I just like Prudhoe Bay more because it’s a better play on higher oil prices, no natural gas keeps going down. Here’s the bottom line. The big story today, not AIG bonuses as much as we all hate those guys, is that oil’s back above $50. I think it’s headed $10 higher. I think you ought to look at BP and BPT as terrific dividend catch-up plays. They’re trading like crudes in the $30s.” --Mad Money 3/19/2009

As Cramer notes, crude prices have quietly and steadily risen over the last month more than 25%. This is in the face of weaker than expected storage data that suggests demand has continued to slow. However, the low crude prices of the last few months have led to serious declines in capital expenditures budgets for domestic oil companies and massive OPEC supply cuts.
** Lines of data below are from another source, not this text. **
With PBE+U, we obtain for O$_{8}$Rb$_{3}$V$_{3}$ (space group No. 164) a largest atomic spin magnetic moment of 1.840 μ_B. With GGA-PBE, we obtain for Ba$_{2}$CoO$_{7}$Si$_{2}$ (space group No. 113) (spin-polarized, FM) a largest atomic spin magnetic moment of 2.482 μ_B. With HSEsol, we obtain for Nb$_{3}$O$_{8}$V (space group No. 65) a largest atomic spin magnetic moment of 2.320 μ_B. Calculations on Ba5MoV4O15 (space group Cmmm) with PBE+U yield a largest atomic spin magnetic moment of 1.490 μ_B. Calculations on Mg17La2Mn4 (space group Cm) with GGA-PBE yield a largest atomic spin magnetic moment of 3.290 μ_B. With PBE+U, we obtain for SrFe3Ti4O12 (space group Im-3) a largest atomic spin magnetic moment of 3.730 μ_B. Calculations on F$_{4}$KNaNi (space group No. 42) (at 2.5 GPa) with r2SCAN meta-GGA yield a largest atomic spin magnetic moment of 1.707 μ_B. Calculations on S$_{4}$VW (space group No. 187) with HSE06 hybrid DFT yield a largest atomic spin magnetic moment of 0.988 μ_B. Calculations on MnSiN$_{2}$ (manganese silicon nitride) (space group No. 33) with LAK yield a largest atomic spin magnetic moment of 4.293 μ_B. Calculations on Ni$_{4}$O$_{8}$PbTi (space group No. 216) with r2SCAN meta-GGA (remark: not the ground state) yield a largest atomic spin magnetic moment of 1.621 μ_B. Calculations on FeLi$_{2}$O$_{8}$S$_{2}$ (space group No. 14) with r2SCAN meta-GGA yield a largest atomic spin magnetic moment of 3.680 μ_B. Measurements on FeLi2O8S2 (P21/c) find an ordered moment of 3.23 μB (for Fe, 1.85 K, neutron powder diffraction). With r2SCAN meta-GGA, we obtain for MnO$_{8}$SnTa$_{2}$ (space group No. 12) (spin-polarized, FM) a largest atomic spin magnetic moment of 4.513 μ_B.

Formula & Space group & Method & Remark & Heat of formation [eV/atom] & experiment \\
\hline
TiCuIn & P6$_3$/mmc, no. 194 & AM05 & - & -0.1 & - \\
La$_6$SbAs$_3$Se$_2$ & C2, no. 5 & PET-OMAD-S (machine-learned potential) & - & -1.6 & - \\
Pt$_7$Pd & Fm$\bar{3}$m, no. 225 & PET-OMat-S (machine-learned potential) & - & 0.0 & - \\
SrTl & Pm$\bar{3}$m, no. 221 & PET-OMAD-S (machine-learned potential) & - & -0.5 & - \\
CaNiGa$_2$ & Cmcm, no. 63 & r2SCAN meta-GGA & - & -0.5 & - \\
Mg$_4$SnSe$_5$ & Immm, no. 71 & DFT (PBEsol) & - & -1.1 & - \\
LaNiCuGa & R3m & HSE06 hybrid DFT & - & -0.4 & - \\
V2Pd & P4/nmm & r2SCAN meta-GGA & - & -0.2 & - \\
KNa$_2$VSe$_4$ & I$\bar{4}$2m, no. 121 & r2SCAN+D3(BJ) & - & -1.1 & - \\
Hf2Au2CuZnAl2 & P-4m2 & DFT-LDA & doubtful: it includes the strain energy of another functional's geometry & -0.4 & - \\
BaMg$_2$AgIn & I4mm, no. 107 & r2SCAN meta-GGA & - & -0.3 & - \\
zinc hexafluorostannate & R$\bar{3}$, no. 148 & DFT-LDA & - & -2.4 & - \\
Na$_2$BaSiSe$_4$ & I$\bar{4}$2m, no. 121 & PET-OMAD-S+D3(BJ) (machine-learned potential) & - & -1.2 & - \\
VRu$_3$B & Pm$\bar{3}$m, no. 221 & DFT (PBEsol) & - & 0.0 & - \\
Mg2PN3 & Cmc21 & rev-vdW-DF2 & - & -1.1 & - \\
Ta2MoWC3 & R3m & SCAN & doubtful: it includes the strain energy of another functional's geometry & -0.2 & - \\
TiZr$_2$ & I4/mmm, no. 139 & optB86b-vdW & - & 0.1 & - \\
Cu$_3$Al & I4/mmm, no. 139 & HSE06 hybrid DFT & - & -0.2 & Cu3Al (phase not stated): formation enthalpy = -16.8 kcal/mol, or -0.182 eV/atom (298 K) \\
Hf2Se3Te & Cm & rVV10 & - & -1.1 & - \\
Al$_3$BN$_4$ & R3m, no. 160 & r2SCAN+rVV10 & - & -1.3 & - \\
MgYCu$_2$ & P6$_3$/mmc, no. 194 & optB88-vdW & doubtful: it includes the strain energy of another functional's geometry & -0.3 & - \\
BaIn2SnO6 & R3 & DFT (PBEsol) & - & -1.9 & - \\
La10MgCd & I4/mmm & MACE-MPA-0 (machine-learned potential) & - & -0.1 & - \\
molybdenum triboride & R$\bar{3}$m, no. 166 & HSE06 hybrid DFT & doubtful: it includes the strain energy of another functional's geometry & -0.3 & - \\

Simulation summary

In experiments on ScCu2Ga (Fm-3m), the volume is 14.59 Å³/atom (diffraction). r²SCAN predicts that ScCu2Ga (P63/mmc) has a volume of 15.1 Å³ per atom.
r²SCAN gives ordered FeAs0.5P0.5 (Pmc21) (remark: metallic, and in good metals electrons carry most of the heat) a bulk over shear modulus of 1.09, a longitudinal sound speed of 6.11 km/s, a transverse sound speed of 3.92 km/s, a mean sound speed of 4.31 km/s, a Debye temperature of 551 K and a minimum lattice thermal conductivity of 1.4 W/(m K).
HSE06 gives Cs3Sc(AsO4)2 (P-3m1) a computed least direct gap of 6.04 eV and a computed band gap with spin-orbit coupling of 5.84 eV.
r²SCAN gives Cu4GeP10 (R3m) a distance to the next valence band of 0.08 eV.
r²SCAN gives ordered TiPtGe0.5Si0.5 (Pm) an energy of formation of -1.02 eV per atom.
r²SCAN predicts that RuPd (P4/nmm) has a colour CIELAB (L*) of 90, a colour CIELAB (a*) of 0.00, a colour CIELAB (b*) of 3 and a colour CIELAB (C*) of 3.
r2SCAN+rVV10 predicts that Sc2Te3 (P-1) has a bulk over shear modulus of 1.48, a longitudinal sound speed of 3.90 km/s, a transverse sound speed of 2.33 km/s, a mean sound speed of 2.57 km/s, a Debye temperature of 247 K and a minimum lattice thermal conductivity of 0.50 W/(m K).
r²SCAN gives Zr2MnB2 (P4/mbm) a states at the Fermi level of 0.70 per eV per atom.
r²SCAN predicts that Sc2Co2In (Cmmm) has an electrons per atom (filled shells, In 5p) of 2.5 and a band centre from the Fermi level (filled shells, In 5p) of -2.31 eV.
r²SCAN gives CaCu2In3 (P6/mmm) a colour CIELAB (L*) of 83, a colour CIELAB (a*) of 1, a colour CIELAB (b*) of 0.00 and a colour CIELAB (C*) of 1.
r²SCAN gives Ca2Ag6Sn (C2/m) a colour CIELAB (L*) of 87, a colour CIELAB (a*) of -1, a colour CIELAB (b*) of 5 and a colour CIELAB (C*) of 5.
r²SCAN gives K7(P6O18)(NO3)·H2O (P1) a bulk modulus of 28 GPa.
r²SCAN predicts that VNiRuGa (I-4m2) has a reflectance (450 nm) of 60 %, a reflectance (550 nm) of 62 %, a reflectance (633 nm) of 60 % and a reflectance (650 nm) of 59 %.
r²SCAN gives Hf3Co2Cu (Cmmm) a field gradient Vzz (Co) of -0.27 ×10²¹ V/m², a field gradient's asymmetry (Co) of 0.59, a quadrupole coupling size (Co) of 2.75 MHz, a highest NQR line (Co) of 0.567 MHz and a field gradient Vzz (Cu) of 0.04 ×10²¹ V/m².
r²SCAN gives Zr3Sn (Pmmn) a states at the Fermi level of 0.76 per eV per atom.
r²SCAN predicts that Mn3Pd12Pt (P4/mmm) has a states at the Fermi level of 0.87 per eV per atom.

First-principles data

Sr4MnO6 (R-3c) by PBE+U -> formation energy -2.82 eV per atom
CsCl-type CsAu (Pm-3m), +1% uniaxial strain along [110] by DFT (PBE) -> static dielectric constant ε_0 10.4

Oil prices have begun to ascend on the likelihood of an economic recovery, and the potential of having a serious supply crunch when that recovery takes place.

According to Cramer, oil has bottomed and this run up still has legs to run to $60 per barrel. If that is the case, then there are some oil stocks that have not yet begun to see significant appreciation from this crude appreciation. When there is a mismatch like we are seeing in oil stocks and you expect the trend to continue, then it is a great time to buy. Cramer’s two favorites, largely because of the exceptionally high yields, are BP (NYSE:BP) and BP Prudhoe Bay (NYSE:BPT). At Ockham, we have a Fairly Valued valuation on BPT and an Undervalued valuation on BP at current prices. Of course, these stocks have significant potential if oil continues to rise.